28 February, 2007

Mobile blogging test

Cute pet pic...I couldn't resist!

That's Loki on the left and Riley on the right...

Two "blogthings" and link...

A couple of funny quiz-type "blogthings" I found:

Your Dominant Intelligence is Linguistic Intelligence

You are excellent with words and language. You explain yourself well.
An elegant speaker, you can converse well with anyone on the fly.
You are also good at remembering information and convicing someone of your point of view.
A master of creative phrasing and unique words, you enjoy expanding your vocabulary.

You would make a fantastic poet, journalist, writer, teacher, lawyer, politician, or translator.

Wow. So very, very true...it's like they know me. Just like those people who do the horoscopes...

Your Linguistic Profile:
55% General American English
25% Dixie
15% Yankee
0% Midwestern
0% Upper Midwestern

I suppose that's about right. I was born and raised in the South, but with some stints in Yankee-land during my formative years...hence my lack of the characteristic drawl.
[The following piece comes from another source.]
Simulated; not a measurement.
{"formula": "LiCuCO3", "space_group": "P2_1/c", "property": "point defect", "of": {"defect": "interstitial H"}, "method": {"name": "DD-RSH-CAM supercell at one k-point, with the atoms held where r²SCAN left them after a search in PBEsol, and corrected for its size", "program": "VASP 6.6.1, with our DFT code for the band gap and the permittivities, and pydefect 0.10.1 for the correction"}, "notes": ["Charges from +1 to −1 were calculated, in a supercell of 144 atoms whose images lie 9.3 Å apart. There, at one mean-value k-point, away from Γ, VASP relaxed twelve defect structures with PBEsol, and then, with r²SCAN, the best at each charge that the defect held. A relaxation stops, often at its first step in the second functional, once it is predicted to gain under 4 meV more in the first or 8 meV in the second, and that gain is counted. One that runs out of steps may have up to 50 meV left. The size correction (after Kumagai and Oba) uses a static permittivity of 6.3 to 9.9 by axis.", "Only its likeliest places were calculated, so a lower one may have been missed. Only the nearest neighbours are listed, so longer bonds may be left out.", "The remaining notes are on the crystal's structure and ground state.", "r²SCAN binds monovalent Cu in oxides too weakly against divalent Cu and the metal, by about 0.1 eV for each Cu atom in our test against measurement. So it makes Cu₂O unstable against CuO and Cu, though the real one is stable.", "r²SCAN puts Cu's and Ag's filled d levels too high, so such a compound's gap is typically 0.8 to 1.5 eV too narrow, and can close."], "caution": "Some of these results are doubtful; see the notes after them.", "values": {"host_band_gap_eV": 5.53, "stable_charges": [1, 0, -1], "transition_levels": [{"charges": "+1/0", "above_valence_band_eV": 0.51, "below_conduction_band_eV": 5.02}, {"charges": "0/-1", "above_valence_band_eV": 3.2, "below_conduction_band_eV": 2.33}]}, "structure": {"cell": {"a": 4.636, "b": 3.035, "c": 16.637, "beta": 95.21}, "sites": [["Li", "4e", 0.1754, 0.2492, 0.0609], ["Cu", "4e", 0.2976, 0.67, 0.7225], ["C", "4e", 0.2844, 0.17, 0.3831], ["O", "4e", 0.142, -0.0033, 0.3202], ["O", "4e", 0.1524, 0.2425, 0.445], ["O", "4e", 0.4417, 0.7386, 0.6177]], "relaxed_in": "r²SCAN", "starting_structure": "a calculated one from the Alexandria database"}, "ground_state": {"method": "r²SCAN", "program": "our DFT code", "energy_above_hull_meV_per_atom": 35, "magnetic_order": "none"}, "notes_on_the_results": {"notes": ["VASP then ran DD-RSH-CAM on three of the defect's structures and on the perfect cell, with the atoms held. Those are the states that were stable in r²SCAN or might become so, and the hybrid hasn't tested any other charge. The valence-band top is the perfect cell's highest level, moved by r²SCAN's step from its k-point to the true top, and the gap of 5.5 eV is DD-RSH-CAM's by our DFT code. DD-RSH-CAM's share of exact exchange falls from 100% at short range to 29% at long range, which is the inverse of the crystal's electronic permittivity, and is half way between at 0.3 Å. In our tests DD-RSH-CAM gives Cu₂O its measured gap, but makes those of CuCl, CuBr and CuI 0.5 to 0.8 eV too wide.", "As the Fermi level rises through the gap, the defect's charge goes from +1 to 0, then −1. (+1/0) lies 0.51 eV above the valence-band top and 5.02 eV below the conduction-band bottom. (0/−1) lies 3.20 eV above the valence-band top and 2.33 eV below the conduction-band bottom.", "Counting from the valence-band top, the study from r²SCAN's energies, in HSE06's gap of 3.6 eV, has (+1/0) at 0.89 eV; (0/−1) at 2.02 eV. That puts (+1/0) 2.67 eV and (0/−1) 1.55 eV below HSE06's conduction-band bottom.", "At a charge of +1, it has 3 Cu at 1.58 to 1.70 Å. At a charge of 0, with one unpaired electron and 79% of the atoms' spin on one Cu, it has 3 Cu at 1.59 to 1.68 Å. At a charge of −1, it has 3 Cu at 1.55 to 1.66 Å.", "At a charge of 0, DD-RSH-CAM leaves a force of 1.4 eV/Å, net of any in the perfect cell, on an atom, so that state might gain up to some tenths of an eV by relaxing.", "The remaining notes are on the crystal's structure and ground state.", "Learned potentials relaxed some other structures of this formula and put them higher, and DFT didn't calculate them, so one may still be lower."], "on_the_method": {"known_error": "This sort of defect wasn't checked systematically, but donors' levels deeper than 0.1 eV were 0.4 eV from measured ones on average, and anion vacancies' 0.2 eV."}}, "run_times": {"this_property": ["Our DFT code, r²SCAN DFPT permittivity and Born charges with their ground state (24 atoms, 70 k-points, further k-points of its own for the field's response): 38 s on 16 vCPUs (Intel Xeon).", "Our DFT code, RPA@r²SCAN dielectric matrix at one q-point with its ground state (24 atoms, 4 k-points, 973 empty bands, 150 eV screening cutoff): 28 s on 16 vCPUs (Intel Xeon).", "Our DFT code, DD-RSH-CAM single point (24 atoms, 50 k-points): 2.5 min on 16 vCPUs (Intel Xeon).", "Our DFT code, DD-RSH-CAM's screened stand-in single point with band energies (24 atoms, 50 k-points, bands at 1 k-point): 3.1 min on 16 vCPUs (Intel Xeon).", "Our DFT code, r²SCAN single point (24 atoms, 40 k-points): 17 s on 4 vCPUs (Intel Xeon).", "Our DFT code, HSE06 single point with band energies (24 atoms, 50 k-points, bands at 1 k-point): 60 s on 16 vCPUs (AMD EPYC).", "Our DFT code, r²SCAN single point with band energies (24 atoms, 100 k-points, bands at 4 k-points): 6 s on 16 vCPUs (AMD EPYC).", "Our DFT code, r²SCAN DFPT Γ-point phonons, permittivity and Born charges with their ground state (24 atoms, 70 k-points, further k-points of its own for the field's response): 49 s on 16 vCPUs (AMD EPYC).", "pydefect, finite-size charge corrections, 14 runs: 2 to 5 s each on 4 vCPUs (AMD EPYC), summing to 53 s.", "Its runs, timed or not, include those on the perfect crystal, and the semilocal search for the defect's structures."]}}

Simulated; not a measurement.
{"formula": "AgCd2GaSe4", "space_group": "Pmn2_1", "property": "piezoelectric response", "method": {"name": "r²SCAN+rVV10, from the Berry phases and stresses of strained cells, the Born charges and the vibrations at Γ, at 0 K, with the response to a field in r²SCAN", "program": "dft", "known_error": "In our tests of r²SCAN on three crystals like wurtzite, d₃₃ was 2 to 20% from the measured one, and a soft crystal's coefficients, or those whose electrons' and atoms' parts largely cancel, can be much further off."}, "notes": ["The coefficients are the independent ones of one domain, in Voigt's notation, with x along a and y in the plane of a and b. e is for a held strain, and d for a free crystal. Both change sign in the inverted crystal.", "The remaining notes are on the crystal's structure and ground state.", "r²SCAN+rVV10 puts Cu's and Ag's filled d levels too high, so such a compound's gap is typically 0.6 to 1.1 eV too narrow, and can close."], "caution": "Some of these results are doubtful; see the notes after them.", "structure": {"cell": {"a": 8.481, "b": 7.217, "c": 6.912}, "sites": [["Ag", "2a", 0, 0.1579, 0], ["Cd", "4b", 0.2466, 0.3252, 0.495], ["Ga", "2a", 0, 0.8228, 0.4997], ["Se", "2a", 0, 0.1367, 0.6183], ["Se", "2a", 0, 0.822, 0.1513], ["Se", "4b", 0.2369, 0.6744, 0.6128]], "relaxed_in": "r²SCAN+rVV10", "starting_structure": "a calculated one from the Open Quantum Materials Database"}, "values": {"largest_longitudinal_e_C_per_m2": 0.27, "largest_longitudinal_d_pC_per_N": 6.4, "largest_shear_d_pC_per_N": 10.9, "size_of_hydrostatic_d_pC_per_N": 1.0, "largest_longitudinal_g_mV_m_per_N": 69.1, "largest_thickness_coupling_k2_percent": 0.9, "largest_shear_thickness_coupling_k2_percent": 2.6, "largest_clamped_film_e31f_C_per_m2": 0.34, "largest_harvesting_figure_GPa": 1.3, "e_C_per_m2": {"e15": 0.14, "e24": 0.14, "e31": 0.18, "e32": 0.21, "e33": -0.27}, "d_pC_per_N": {"d15": 10.7, "d24": 10.9, "d31": 3.2, "d32": 4.2, "d33": -6.4}, "elastic_constants_GPa": {"C11": 77.0, "C12": 48.3, "C13": 41.9, "C22": 76.9, "C23": 42.1, "C33": 91.2, "C44": 12.8, "C55": 13.4, "C66": 14.4}}, "ground_state": {"method": "r²SCAN+rVV10", "program": "dft", "energy_above_hull_meV_per_atom": 2, "magnetic_order": "none"}, "notes_on_the_results": {"notes": ["The longitudinal e is largest in size along c, at −0.27 C/m². Of that, +0.69 comes from the electrons with the atoms held, and −0.96 from the atoms' shifts.", "A plate's most nearly longitudinal thickness vibration has a coupling k² of up to 0.9%, with the plate's normal along c. Along it, the static permittivity with the cell held is 10.1, and the stiffness against stretching is 91 GPa. A shear thickness vibration's k² is up to 2.6%, with the normal along (x, y, z) = (0.00, 0.52, 0.85). Its motion is along (x, y, z) = (0.00, 0.91, −0.42), with an e of 0.21 C/m² in size and a stiffness at zero field of 18.5 GPa. The static permittivity along that normal is 10.0.", "In a film that its substrate holds in the plane, the transverse coefficient e₃₁,f, which is the charge on its faces for a stretch in the plane, is up to 0.34 C/m² in size, with the film's normal along c. With that normal, e₃₁,f is +0.34 C/m² for a stretch along (x, y, z) = (0.00, 1.00, 0.00), against +0.31 for one across that. Of the +0.34, −0.62 comes from the electrons with the atoms held, and +0.96 from the atoms' shifts. The harvesting figure e₃₁,f²/ε is up to 1.3 GPa, with the normal along c, where the film's relative permittivity is 10.2.", "In size, the largest longitudinal d is 6.4 pC/N, along c. The largest voltage coefficient g of a plate with electrodes on its faces, which is d over the free crystal's permittivity, both along its normal, is 69.1 mV m/N, along c. The largest shear coefficient of any cut is 10.9 pC/N in size, with the field along b, and the shear in a plane that contains the field. The hydrostatic coefficient, which is the polarisation that an equal pressure on all sides gives, is 1.0 pC/N in size. For a field along the polar axis, in whichever sense gives the larger result, the least of the three principal strain coefficients is −4.2 pC/N.", "The electrons' and the atoms' parts largely cancel, so e and the figures that follow from it are rough."]}, "run_times": {"this_property": ["r²SCAN+rVV10 finite-difference Γ-point phonons with their ground state (16 atoms, 72 k-points): 8.9 min on 16 vCPUs (Intel Xeon).", "r²SCAN DFPT permittivity and Born charges with their ground state (16 atoms, 72 k-points, further k-points of its own for the field's response): 3.8 min on 16 vCPUs (Intel Xeon).", "r²SCAN+rVV10 single point with Berry-phase polarisation, 7 runs (16 atoms, 294 k-points): 54 to 88 s each on 16 vCPUs (Intel Xeon), summing to 8.5 min.", "Together these used 5.6 vCPU-hours."]}}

Y'all can find more for your blogs or MySpace pages at Blogthings.

16 February, 2007

Funny O' The Day Twofer

T-Shirt Designs for sale at Goats.com:

Sectarian prayers at Winston-Salem City Council meetings

As reported in the Winston-Salem Journal in November of 2006, the NC chapter of the ACLU wrote a letter to the Winston-Salem city council requesting that they discontinue the practice of opening each council session with sectarian prayers. As indicated in the article (and some subsequent letters to the journal) the request was met with both understanding and disdain. City and County attorneys both agreed that the prayers were inappropriate, but some Council members and citizens do not. Interestingly, comments from some Council members indicate both an ignorance of the law and an inability to separate their private and public rights and duties:
"When a person is praying sincerely from their heart, they need to be able to pray sincerely to God," [Council member Jocelyn] Johnson said. "As far as I'm concerned, even if we have to have a court tell us we have to stop, I think we should continue. I think it's my right to pray - without offending anyone."
Obviously Ms. Johnson is correct inasmuch as her right to pray is concerned. However, her right to pray does not extend to a right to force others to listen to her prayer, nor does it extend to the right to have the state fund a venue for those prayers. It's also troubling to hear an elected official advocate violating the law; a law she has ostensibly taken an oath to uphold.

Another council member, Gloria Whisenhunt, remarked:
"I don't see us banning prayer, and I don't see us asking ministers to change the way they pray. I don't think we're bothering anyone, quite frankly,"
Setting aside for a moment that "bothering anyone" isn't the issue in matters of constitutionality, it was Winston residents that contacted the NC-ACLU about this situation, so obviously someone is being bothered. What Ms. Whisenhunt likely meant was "I don't think we're bothering anyone who matters." The disdain for the feelings and opinions of people with whom she disagrees, not to mention their civil rights, is clearly evident.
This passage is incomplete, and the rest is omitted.